WHAT YOU NEED TO DO: According to the newsgroup post about fishfinders, what really messes up a depthsounder?

PASSAGE TO READ:
────────────────

On Fri, 24 Sep 2004 22:20:25 -0700, "rmcinnis"
wrote:
"Matt Lang" wrote in message
. com...
~~ snippage ~~
- I often have all sorts of returns and speckles and want to know what
it is that creeps under my boat 
It isn't necessarialy a fish. It is possible to get a reflection off of a
thermal layer in the water. The fishfinder can sometimes be fooled by noise
or vibration coming from other sources, like the engine or turbulent water.
You can also get interference from other sonars in proximity to yours.
I've seen that happen on lakes with heavy fishing pressure.
- What effect has frequencey on the echo and return. MY finder has 50
and 200 khz, why does certain frequencies get used and how does
frequency correlate with echo angle?
A higher frequency is easier to focus and will have better resolution on
depth. Unfortunately, the higher frequencies also get absorbed faster so
they tend to not be as far reaching.
- 200khz being pretty fast how does boat speed change the return?
- up to what speed is the finder useful for identifying objects in the
water?
The ping frequency doesn't determine how fast the sound travels, that
remains the same for all frequencies. You would have to be going pretty
darn fast and have a very narrow beam to to move out of the beam width
before the echo can come back, sound moves pretty darn fast, especially in
water.
What is more significant is the interference that the speed might cause.
What really messes up a depthsounder is getting pockets of air in the path.

────────────────

INPUT DATA:
| Crystal | Space group | Method | Density of states N(E) averaged over approximately E_F ± 0.4 eV [states/eV per atom] |
|---|---|---|---|
| AgGaTe2 | R3m | mBEEF | 0.236 |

Computed values

## Y2AgZnAs2O2 (P-4m2)
DFT (r2SCAN) results
vibrational Helmholtz energy A_vib at 50 K: 38 meV atom⁻¹
vibrational Helmholtz energy A_vib at 100 K: 34 meV atom⁻¹
vibrational Helmholtz energy A_vib at 200 K: 15 meV atom⁻¹
vibrational Helmholtz energy A_vib at 298 K: -14 meV atom⁻¹
vibrational Helmholtz energy A_vib at 600 K: -144 meV atom⁻¹
vibrational Helmholtz energy A_vib at 1000 K: -375 meV atom⁻¹

## CaGa2O4 (P21/c)
DFT (r2SCAN) results
vibrational Helmholtz energy A_vib at 50 K: 67 meV atom⁻¹
vibrational Helmholtz energy A_vib at 100 K: 65 meV atom⁻¹
vibrational Helmholtz energy A_vib at 200 K: 55 meV atom⁻¹
vibrational Helmholtz energy A_vib at 298 K: 38 meV atom⁻¹
vibrational Helmholtz energy A_vib at 600 K: -51 meV atom⁻¹
vibrational Helmholtz energy A_vib at 1000 K: -224 meV atom⁻¹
{"formula": "rhombohedral MoZr3C4", "sg": "R-3m, #166", "case": "neutral O(i) center, 32-atom supercell, elemental reference states", "xc": "LDA", "remark": "doubtful: it includes the strain energy of another functional's geometry", "defect formation enthalpy ΔHf [eV]": -0.4}
{"formula": "zincblende aluminium antimonide (110)", "case": "10.9 Å thick film", "xc": "r2SCAN", "conduction band minimum below the vacuum level [eV]": 4.4, "expt.": "electron affinity = 3.65 eV (single crystal, (110) face, photoelectric threshold minus gap)"}
{"formula": "fluorite-type cobalt disilicide", "sg": "Fm-3m, #225", "case": "Mn(Co) center, 1-in-8 replacement", "xc": "PET-OMat-S (machine-learned potential)", "substitution energy E_sub [eV]": 1.3}
{"formula": "orthorhombic CuCoGe2 (100)", "sg": "Pmn21, #31", "case": "3.5 Å thick film", "xc": "PBEsol", "work function Φ [eV]": 4.7}
{"formula": "MgZn3O4", "sg": "P3m1", "case": "Cu substituting for Mg, 1 in 4", "xc": "HSE06", "remark": "doubtful", "computed largest spacing between adjacent energy levels near the Fermi level [eV]": 2.774, "expt.": "Mg0.25Zn0.75O (alloy, wurtzite, P63mc): band gap = 3.8 eV (film, 300 K, optical absorption)"}
{"formula": "triclinic SiGe", "sg": "P1, #1", "xc": "r2SCAN", "unit-cell edge length a [Å]": 3.925, "cell parameter along the b axis [Å]": 5.541, "c-axis lattice parameter [Å]": 10.37}
{"formula": "alpha-elemental bismuth (11-20)", "case": "11.5 Å thick film", "xc": "PBE", "surface energy γ [J/m^2]": 0.4, "expt.": "Bi (phase not stated): mean surface energy = 0.5 J/m² (513 K)"}
{"formula": "6H-cadmium diiodide", "sg": "P3m1, #156", "case": "2D slab, 4-layer", "xc": "r2SCAN+D4", "conduction band minimum below the vacuum level [eV]": 3.9}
Simulation summary

ZnC4N2H4I2 (P2_1/m, #11) by r²SCAN+rVV10 -> Pugh's ratio B/G 2.28, speed of longitudinal sound waves 2.47 km s⁻¹, transverse sound velocity 1.30 km s⁻¹, average sound velocity 1.45 km s⁻¹, Debye temperature (Θ_D) 170 K, amorphous limit of the lattice thermal conductivity 0.44 W/(m K)
Ga3Zn3Pd2Ir (P-62m, #189) by r2SCAN (remark: metallic, and in good metals electrons carry most of the heat) -> Pugh's ratio B/G 3.38, speed of longitudinal sound waves 4.33 km s⁻¹, transverse sound velocity 1.99 km s⁻¹, average sound velocity 2.25 km s⁻¹, Debye temperature (Θ_D) 272 K, amorphous limit of the lattice thermal conductivity 0.77 W/(m K)
Bi3Y5S (P6_3/mcm, #193) by r²SCAN+rVV10 (remark: metallic, and in good metals electrons carry most of the heat) -> Pugh's ratio B/G 1.65, speed of longitudinal sound waves 4.10 km s⁻¹, transverse sound velocity 2.38 km s⁻¹, average sound velocity 2.64 km s⁻¹, Debye temperature (Θ_D) 264 K, amorphous limit of the lattice thermal conductivity 0.56 W/(m K)
Ag4HfY (P4/mmm, #123) by r2SCAN (remark: metallic, and in good metals electrons carry most of the heat) -> Pugh's ratio B/G 2.84, speed of longitudinal sound waves 3.95 km s⁻¹, transverse sound velocity 1.93 km s⁻¹, average sound velocity 2.17 km s⁻¹, Debye temperature (Θ_D) 239 K, amorphous limit of the lattice thermal conductivity 0.60 W/(m K)
CrFeTeO6 (P4_2nm, #102) by r²SCAN+U -> Pugh's ratio B/G 1.96, speed of longitudinal sound waves 7.86 km s⁻¹, transverse sound velocity 4.33 km s⁻¹, average sound velocity 4.82 km s⁻¹, Debye temperature (Θ_D) 653 K, amorphous limit of the lattice thermal conductivity 1.9 W/(m K)
Fr2Te (Fm-3m, #225) by r²SCAN+rVV10 -> Pugh's ratio B/G 3.32, speed of longitudinal sound waves 1.77 km s⁻¹, transverse sound velocity 0.82 km s⁻¹, average sound velocity 0.92 km s⁻¹, Debye temperature (Θ_D) 70 K, amorphous limit of the lattice thermal conductivity 0.12 W/(m K)
GaInBa3Si2 (Imm2, #44) by r2SCAN (remark: metallic, and in good metals electrons carry most of the heat) -> Pugh's ratio B/G 1.60, speed of longitudinal sound waves 3.75 km s⁻¹, transverse sound velocity 2.19 km s⁻¹, average sound velocity 2.43 km s⁻¹, Debye temperature (Θ_D) 227 K, amorphous limit of the lattice thermal conductivity 0.45 W/(m K)
TaZr4Sc3N8 (R-3m, #166) by r2SCAN (remark: metallic, and in good metals electrons carry most of the heat) -> Pugh's ratio B/G 1.48, speed of longitudinal sound waves 8.25 km s⁻¹, transverse sound velocity 4.92 km s⁻¹, average sound velocity 5.45 km s⁻¹, Debye temperature (Θ_D) 718 K, amorphous limit of the lattice thermal conductivity 2.0 W/(m K)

────────────────

RESPONSE FOR THIS EXERCISE: Getting pockets of air in the path.